Ironically, combining sales targeted ads with social media and out of the box branding can build more success in the long run. De Beers’ campaign of “A diamond is forever” or Nike’s “Just do it” didn’t come with a “buy now” button- especially because they started these campaigns well before online shopping. Rather these were average companies who came up with advertising slogans that the entire world would recognize, subconsciously placing brand awareness in the back of our minds and influencing our buying decisions- sometimes only years later.
This is why it is hard to put a dollar value on marketing. The best marketing tactics don’t just generate leads for sales teams – they generate demand for a product or service. CFOs often struggle with this because there is no value or flow chart for brand awareness or word of mouth. However, understanding the bigger picture- with marketing, or even sales or customer service teams, will help the finance department understand how much brand building helps grow the company on all fronts.
Budgets are meant to be broken
CFOs like rigidity and putting a price on every business aspect, but if something is working why not continue? Although it’s unconventional, and even scary to spend 2 or 3 times as much as planned on social media ads or recruitment campaigns- if it’s producing then keep going!
It’s hard to predict at the beginning of the year or quarter what should be focused on, and things can change rapidly. Changing campaigns based on results or shifts in demand is not a bad thing, and is often followed by an increase in marketing results. As long as the company is going in the right direction, marketing is as important for growth as anything else.
However, communication with the CFO is key. Sometimes the CFO has a bigger picture of the budget, and even though from a marketing perspective doubling down on the LinkedIn ad campaign is the absolute best thing to do at the moment, it might not fit in the company's plans. At the same time the opposite may be true, and with good communication with the CFO, more funds may be available for a broader vision that can help the marketing team and the company thrive.
Multi touch customer reach is critical
Not every campaign, lead, or demo request can be presented in a spreadsheet. A buyer’s journey is often long and complicated and every customer gets there in a different way. Even though CFOs want to measure everything in terms of ROI, this simply doesn’t always fit in marketing.
Marketing theories have shown that it takes a vast range of customer exposure until someone buys the product or service. No matter how good or impressive the product seems, hardly anyone will buy it (especially as a longer term commitment) when it is their first time seeing the brand.
The “marketing rule of 7” is a famous theory which states that it takes seven interactions with the brand before a customer buys. However this number can range up to 13 interactions, especially when talking about a higher end B2B product.
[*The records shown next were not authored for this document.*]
Relaxed structures: MgPbSSe

The amount of Cl in strained MgPbSSe was varied, by putting it in place of one S atom in cells of 36 and 16 atoms. In each cell the atoms and the lattice normal to the strained plane relaxed.

MgPbSSe (Cm), under -1.6% of biaxial strain in the (11-20) plane, relaxed in PBE (VASP):
{"group": "Cm", "cell": {"a": 6.878, "b": 4.093, "c": 7.041, "beta": 109.0}, "sites": [["Mg", "2a", 0.4954, 0, 0.4856], ["Pb", "2a", 0.0011, 0, 0.0063], ["S", "2a", 0.262, 0.5, 0.2914], ["Se", "2a", 0.2415, 0, 0.7168]]}

Cl substituting for S in MgPbSSe (Cm), under -1.6% of biaxial strain in the (11-20) plane, 11.1% Cl, relaxed in PBE (VASP):
36
Lattice="5.9209 3.2517 -6.1682 -5.9209 -3.2517 -6.1682 -9.2806 6.5031 0" pbc="T T T"
Mg -3.403 0.048 -10.277
Se -5.608 1.679 -10.278
Pb -1.181 3.257 -10.275
S -3.715 4.82 -10.286
Mg -5.735 6.444 -10.153
Se -4.517 -1.586 -8.24
S -2.579 1.534 -8.211
Mg -4.515 3.277 -8.23
Se -6.714 4.901 -8.196
Pb -9.232 6.528 -8.237
Pb -2.275 6.491 -8.22
S -4.818 8.052 -8.245
Mg -10.473 0.029 -6.168
Mg -3.515 0.142 -6.168
Se -12.658 1.689 -6.168
Se -5.651 1.721 -6.168
Se 1.462 1.695 -6.168
Pb -8.203 3.232 -6.168
Pb -1.125 3.25 -6.168
Pb 5.868 3.237 -6.168
Cl -11.004 4.769 -6.168
S -3.676 4.805 -6.168
S 3.345 4.815 -6.168
Mg -5.635 6.541 -6.168
Se -4.517 -1.586 -4.096
S -2.579 1.534 -4.125
Mg -4.515 3.277 -4.106
Se -6.714 4.901 -4.14
Pb -9.232 6.528 -4.1
Pb -2.275 6.491 -4.116
S -4.818 8.052 -4.091
Mg -5.735 6.444 -2.183
Mg -3.403 0.048 -2.059
Se -5.608 1.679 -2.058
Pb -1.181 3.257 -2.062
S -3.715 4.82 -2.05

Cl substituting for S in MgPbSSe (Cm), under -1.6% of biaxial strain in the (11-20) plane, 11.1% Cl, relaxed in PBEsol (SIESTA):
36
Lattice="5.9209 3.2517 -6.0729 -5.9209 -3.2517 -6.0729 -9.2806 6.5031 0" pbc="T T T"
Mg -3.397 0.05 -10.106
Se -5.61 1.691 -10.118
Pb -1.184 3.256 -10.12
S -3.702 4.825 -10.131
Mg -5.746 6.452 -10.021
Se -4.547 -1.576 -8.118
S -2.543 1.53 -8.078
Mg -4.508 3.272 -8.1
Se -6.711 4.91 -8.071
Pb -9.239 6.494 -8.052
Pb -2.278 6.484 -8.105
S -4.79 8.051 -8.139
Mg -10.471 0.034 -6.073
Mg -3.549 0.127 -6.073
Se -12.684 1.681 -6.073
Se -5.664 1.74 -6.073
Se 1.482 1.729 -6.073
Pb -1.12 3.243 -6.073
Pb 5.863 3.233 -6.073
Pb -8.232 3.269 -6.073
Cl -11.061 4.716 -6.073
S -3.647 4.8 -6.073
S 3.372 4.818 -6.073
Mg -5.626 6.543 -6.073
S -2.543 1.53 -4.067
Se -6.711 4.91 -4.075
Pb -9.239 6.494 -4.094
Se -4.547 -1.576 -4.027
Mg -4.508 3.272 -4.046
Pb -2.278 6.484 -4.041
S -4.79 8.051 -4.007
Mg -5.746 6.452 -2.124
Mg -3.397 0.05 -2.04
Se -5.61 1.691 -2.028
Pb -1.184 3.256 -2.026
S -3.702 4.825 -2.014

Cl substituting for S in MgPbSSe (Cm), under -1.6% of biaxial strain in the (11-20) plane, 25% Cl, relaxed in PBE (VASP):
16
Lattice="2.2398 -6.5032 4.1275 -2.2398 6.5032 4.1275 -4.801 -6.5033 0" pbc="T T T"
S -1.464 -1.689 2.035
Se -3.33 -4.822 2.064
Pb -5.892 -3.266 2.116
Mg -1.214 -6.55 2.203
Mg -0.135 -9.621 4.127
Se -2.334 -8.115 4.127
Pb 2.231 -6.5 4.127
Pb -4.817 -6.415 4.127
S -0.326 -4.964 4.127
Mg -2.246 -3.196 4.127
Se -4.455 -1.566 4.127
Cl -2.85 1.494 4.127
Mg -1.214 -6.55 6.052
Pb -5.892 -3.266 6.139
Se -3.33 -4.822 6.191
S -1.464 -1.689 6.22

Cl substituting for S in MgPbSSe (Cm), under -1.6% of biaxial strain in the (11-20) plane, 25% Cl, relaxed in PBEsol (SIESTA):
16
Lattice="2.2398 -6.5032 4.0646 -2.2398 6.5032 4.0646 -4.801 -6.5033 0" pbc="T T T"
Se -3.331 -4.806 2.029
S -1.435 -1.685 2.01
Pb -5.909 -3.283 2.091
Mg -1.214 -6.55 2.152
Mg -0.149 -9.62 4.065
Se -2.351 -8.104 4.065
Pb 2.238 -6.504 4.065
S -0.299 -4.963 4.065
Mg -2.245 -3.199 4.065
Se -4.458 -1.553 4.065
Pb -0.035 0.084 4.065
Cl -2.849 1.474 4.065
Mg -1.214 -6.55 5.978
Pb -5.909 -3.283 6.039
Se -3.331 -4.806 6.101
S -1.435 -1.685 6.12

All of this further complicates marketing results, as even with all of the technology in the world and ways to target customers, the human mind and subconscious processes still play a huge role in decision making.
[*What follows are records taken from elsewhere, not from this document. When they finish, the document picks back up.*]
Relaxed structures: Ta2TiMoC2

In Ta2TiMoC2, one Ti atom in 4 was replaced by Mn, Nb or W. All runs used one cell of 24 atoms, in which the atoms and the lattice relaxed.

Mn substituting for Ti in Ta2TiMoC2 (P3m1), 1 in 4, spin-polarized, relaxed in r2SCAN (VASP):
{"group": "P3m1", "cell": {"a": 6.141, "c": 9.661}, "sites": [["C", "1b", "1/3", "2/3", 0.001], ["C", "1b", "1/3", "2/3", 0.4998], ["C", "3d", 0.3329, 0.1664, 0.0019], ["C", "3d", 0.334, 0.167, 0.4986], ["Mn", "1a", 0, 0, 0.6173], ["Mo", "1c", "2/3", "1/3", 0.3741], ["Mo", "3d", 0.1657, 0.3315, 0.3774], ["Ta", "1a", 0, 0, 0.1318], ["Ta", "1c", "2/3", "1/3", 0.8726], ["Ta", "3d", 0.0002, 0.5001, 0.1323], ["Ta", "3d", 0.166, 0.332, 0.8703], ["Ti", "3d", 0.5011, 0.0023, 0.6206]]}

Mn substituting for Ti in Ta2TiMoC2 (P3m1), 1 in 4, spin-polarized, relaxed in PBEsol (VASP):
{"group": "P3m1", "cell": {"a": 6.096, "c": 9.55}, "sites": [["C", "1b", "1/3", "2/3", 0.4998], ["C", "1b", "1/3", "2/3", 0.9996], ["C", "3d", 0.3301, 0.1651, 0.5023], ["C", "3d", 0.333, 0.1665, 0.0005], ["Mn", "1a", 0, 0, 0.6059], ["Mo", "1c", "2/3", "1/3", 0.3804], ["Mo", "3d", 0.1654, 0.3307, 0.3792], ["Ta", "1a", 0, 0, 0.1313], ["Ta", "1c", "2/3", "1/3", 0.8726], ["Ta", "3d", 0.0004, 0.5002, 0.132], ["Ta", "3d", 0.1657, 0.3315, 0.8676], ["Ti", "3d", 0.5003, 0.0005, 0.6219]]}

Nb substituting for Ti in Ta2TiMoC2 (P3m1), 1 in 4, relaxed in r2SCAN (VASP):
{"group": "P3m1", "cell": {"a": 6.168, "c": 9.708}, "sites": [["C", "1b", "1/3", "2/3", 0.0032], ["C", "1b", "1/3", "2/3", 0.4972], ["C", "3d", 0.3335, 0.1667, 0.0023], ["C", "3d", 0.3359, 0.168, 0.4969], ["Mo", "1c", "2/3", "1/3", 0.3759], ["Mo", "3d", 0.1671, 0.3342, 0.3754], ["Nb", "1a", 0, 0, 0.6222], ["Ta", "1a", 0, 0, 0.1321], ["Ta", "1c", "2/3", "1/3", 0.8715], ["Ta", "3d", 0.1672, 0.3344, 0.8723], ["Ta", "3d", 0.5001, 0.0003, 0.1323], ["Ti", "3d", 0.0002, 0.5001, 0.62]]}

Nb substituting for Ti in Ta2TiMoC2 (P3m1), 1 in 4, relaxed in PBEsol (VASP):
{"group": "P3m1", "cell": {"a": 6.129, "c": 9.648}, "sites": [["C", "1b", "1/3", "2/3", 0.0029], ["C", "1b", "1/3", "2/3", 0.4974], ["C", "3d", 0.3335, 0.1668, 0.0021], ["C", "3d", 0.336, 0.168, 0.497], ["Mo", "1c", "2/3", "1/3", 0.3764], ["Mo", "3d", 0.1671, 0.3342, 0.3762], ["Nb", "1a", 0, 0, 0.6219], ["Ta", "1a", 0, 0, 0.1322], ["Ta", "1c", "2/3", "1/3", 0.8713], ["Ta", "3d", 0.1672, 0.3344, 0.8723], ["Ta", "3d", 0.5002, 0.0003, 0.1324], ["Ti", "3d", 0.0005, 0.5003, 0.6193]]}

W substituting for Ti in Ta2TiMoC2 (P3m1), 1 in 4, relaxed in r2SCAN (VASP):
{"group": "P3m1", "cell": {"a": 6.16, "c": 9.648}, "sites": [["C", "1b", "1/3", "2/3", 0.0019], ["C", "1b", "1/3", "2/3", 0.4978], ["C", "3d", 0.3331, 0.1666, 0.0013], ["C", "3d", 0.3332, 0.1666, 0.4991], ["Mo", "1c", "2/3", "1/3", 0.3789], ["Mo", "3d", 0.1668, 0.3336, 0.3761], ["Ta", "1a", 0, 0, 0.1315], ["Ta", "1c", "2/3", "1/3", 0.8731], ["Ta", "3d", 0.0003, 0.5001, 0.1321], ["Ta", "3d", 0.1666, 0.3331, 0.8697], ["Ti", "3d", 0.0005, 0.5002, 0.6209], ["W", "1a", 0, 0, 0.6191]]}

W substituting for Ti in Ta2TiMoC2 (P3m1), 1 in 4, relaxed in PBEsol (VASP):
{"group": "P3m1", "cell": {"a": 6.122, "c": 9.595}, "sites": [["C", "1b", "1/3", "2/3", 0.0016], ["C", "1b", "1/3", "2/3", 0.4979], ["C", "3d", 0.3331, 0.1666, 0.0011], ["C", "3d", 0.3336, 0.1668, 0.4992], ["Mo", "1c", "2/3", "1/3", 0.3793], ["Mo", "3d", 0.1668, 0.3337, 0.3769], ["Ta", "1a", 0, 0, 0.1316], ["Ta", "1c", "2/3", "1/3", 0.8727], ["Ta", "3d", 0.0002, 0.5001, 0.1321], ["Ta", "3d", 0.1666, 0.3331, 0.8697], ["Ti", "3d", 0.0008, 0.5004, 0.6203], ["W", "1a", 0, 0, 0.619]]}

There’s a famous saying from Accenture’s B2B customer experience strategy: "Most B2B buyers are already 57% of the way through the buying process before the first meeting with a representative.” This gives a lot of credit to marketing. An SDR representative can close a deal rather easily due to previous exposure from a wide variety of marketing campaigns, but at the end of the day there is no spreadsheet that will show the entire process and who is responsible for what stage. The opposite is also true- a small Facebook ad can generate multiple sales due to previous exposure from a sales pitch or word of mouth, yet the ad will get the credit.
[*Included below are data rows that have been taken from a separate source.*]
Relaxed structures: Zr6CN

In Zr6CN, one N atom in 4 was replaced by B or P. All runs used one cell of 32 atoms, in which the atoms and the lattice relaxed.

Zr6CN (P-31c), relaxed in r2SCAN+rVV10:
{"group": "P-31c", "cell": {"a": 5.7, "c": 10.561}, "sites": [["C", "2d", "1/3", "2/3", 0.75], ["N", "2b", 0, 0, 0], ["Zr", "12i", 0.0144, 0.3324, 0.6236]]}

Zr6CN (P-31c), relaxed in HSE06:
{"group": "P-31c", "cell": {"a": 5.699, "c": 10.554}, "sites": [["C", "2d", "1/3", "2/3", 0.75], ["N", "2b", 0, 0, 0], ["Zr", "12i", 0.0161, 0.3326, 0.6236]]}

B substituting for N in Zr6CN (P-31c), 1 in 4, relaxed in r2SCAN:
{"group": "P-3", "cell": {"a": 5.731, "c": 21.311}, "sites": [["B", "1a", 0, 0, 0], ["C", "2d", "1/3", "2/3", 0.1271], ["C", "2d", "1/3", "2/3", 0.6239], ["N", "1b", 0, 0, 0.5], ["N", "2c", 0, 0, 0.2519], ["Zr", "6g", 0.0082, 0.3404, 0.0649], ["Zr", "6g", 0.015, 0.683, 0.1908], ["Zr", "6g", 0.0158, 0.3326, 0.5613], ["Zr", "6g", 0.0159, 0.6832, 0.6867]]}

B substituting for N in Zr6CN (P-31c), 1 in 4, relaxed in PBEsol:
{"group": "P-3", "cell": {"a": 5.661, "c": 21.096}, "sites": [["B", "1a", 0, 0, 0], ["C", "2d", "1/3", "2/3", 0.1271], ["C", "2d", "1/3", "2/3", 0.624], ["N", "1b", 0, 0, 0.5], ["N", "2c", 0, 0, 0.2517], ["Zr", "6g", 0.0061, 0.341, 0.0648], ["Zr", "6g", 0.0138, 0.6818, 0.1906], ["Zr", "6g", 0.0141, 0.3324, 0.5613], ["Zr", "6g", 0.0142, 0.6816, 0.6869]]}

B substituting for N in Zr6CN (P-31c), 1 in 4, relaxed in r2SCAN+rVV10:
{"group": "P-3", "cell": {"a": 5.715, "c": 21.258}, "sites": [["B", "1a", 0, 0, 0], ["C", "2d", "1/3", "2/3", 0.1271], ["C", "2d", "1/3", "2/3", 0.624], ["N", "1b", 0, 0, 0.5], ["N", "2c", 0, 0, 0.2519], ["Zr", "6g", 0.0074, 0.3406, 0.0649], ["Zr", "6g", 0.0142, 0.6823, 0.1908], ["Zr", "6g", 0.015, 0.3325, 0.5613], ["Zr", "6g", 0.0151, 0.6825, 0.6867]]}

B substituting for N in Zr6CN (P-31c), 1 in 4, relaxed in HSE06:
{"group": "P-3", "cell": {"a": 5.714, "c": 21.253}, "sites": [["B", "1a", 0, 0, 0], ["C", "2d", "1/3", "2/3", 0.1269], ["C", "2d", "1/3", "2/3", 0.6239], ["N", "1b", 0, 0, 0.5], ["N", "2c", 0, 0, 0.2519], ["Zr", "6g", 0.009, 0.3408, 0.0649], ["Zr", "6g", 0.0148, 0.6831, 0.1909], ["Zr", "6g", 0.0166, 0.3327, 0.5612], ["Zr", "6g", 0.017, 0.6842, 0.6867]]}

P substituting for N in Zr6CN (P-31c), 1 in 4, relaxed in r2SCAN:
{"group": "P-3", "cell": {"a": 5.748, "c": 21.538}, "sites": [["C", "2d", "1/3", "2/3", 0.1318], ["C", "2d", "1/3", "2/3", 0.6223], ["N", "1b", 0, 0, 0.5], ["N", "2c", 0, 0, 0.2552], ["P", "1a", 0, 0, 0], ["Zr", "6g", 0.0064, 0.3517, 0.0716], ["Zr", "6g", 0.0156, 0.6847, 0.1943], ["Zr", "6g", 0.0161, 0.3325, 0.5606], ["Zr", "6g", 0.0163, 0.6835, 0.6843]]}

P substituting for N in Zr6CN (P-31c), 1 in 4, relaxed in PBEsol:
{"group": "P-3", "cell": {"a": 5.676, "c": 21.345}, "sites": [["C", "2d", "1/3", "2/3", 0.1325], ["C", "2d", "1/3", "2/3", 0.6223], ["N", "1b", 0, 0, 0.5], ["N", "2c", 0, 0, 0.2553], ["P", "1a", 0, 0, 0], ["Zr", "6g", 0.0047, 0.3532, 0.0713], ["Zr", "6g", 0.0143, 0.6833, 0.1944], ["Zr", "6g", 0.0145, 0.6819, 0.6843], ["Zr", "6g", 0.0145, 0.3324, 0.5605]]}

P substituting for N in Zr6CN (P-31c), 1 in 4, relaxed in r2SCAN+rVV10:
{"group": "P-3", "cell": {"a": 5.732, "c": 21.485}, "sites": [["C", "2d", "1/3", "2/3", 0.1318], ["C", "2d", "1/3", "2/3", 0.6223], ["N", "1b", 0, 0, 0.5], ["N", "2c", 0, 0, 0.2552], ["P", "1a", 0, 0, 0], ["Zr", "6g", 0.0058, 0.3519, 0.0714], ["Zr", "6g", 0.0148, 0.684, 0.1943], ["Zr", "6g", 0.0153, 0.3323, 0.5606], ["Zr", "6g", 0.0155, 0.6828, 0.6843]]}

P substituting for N in Zr6CN (P-31c), 1 in 4, relaxed in HSE06:
{"group": "P-3", "cell": {"a": 5.73, "c": 21.471}, "sites": [["C", "2d", "1/3", "2/3", 0.1316], ["C", "2d", "1/3", "2/3", 0.6224], ["N", "1b", 0, 0, 0.5], ["N", "2c", 0, 0, 0.2551], ["P", "1a", 0, 0, 0], ["Zr", "6g", 0.0081, 0.352, 0.0715], ["Zr", "6g", 0.016, 0.685, 0.1941], ["Zr", "6g", 0.0169, 0.3325, 0.5606], ["Zr", "6g", 0.0172, 0.6843, 0.6844]]}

Aviv Canani, VP Marketing at FP&A solution DataRails sums it up well: “As a CFO, you need to trust that your marketing counterpart knows what they’re doing to better understand the exact buyer journey. Try not to measure everything with an ROI calculator, as tempting as it might be. There’s no way I would ever be able to put a dollar amount to the value of, say, another five-star rating from a happy client. A CFO must trust that I understand its value.”
As a CFO involved in the entire business process, brainstorming together with marketing will only bring out good things. CFOs have data driven insights and together with the marketing team’s broader understanding of reaching customers, great things can happen.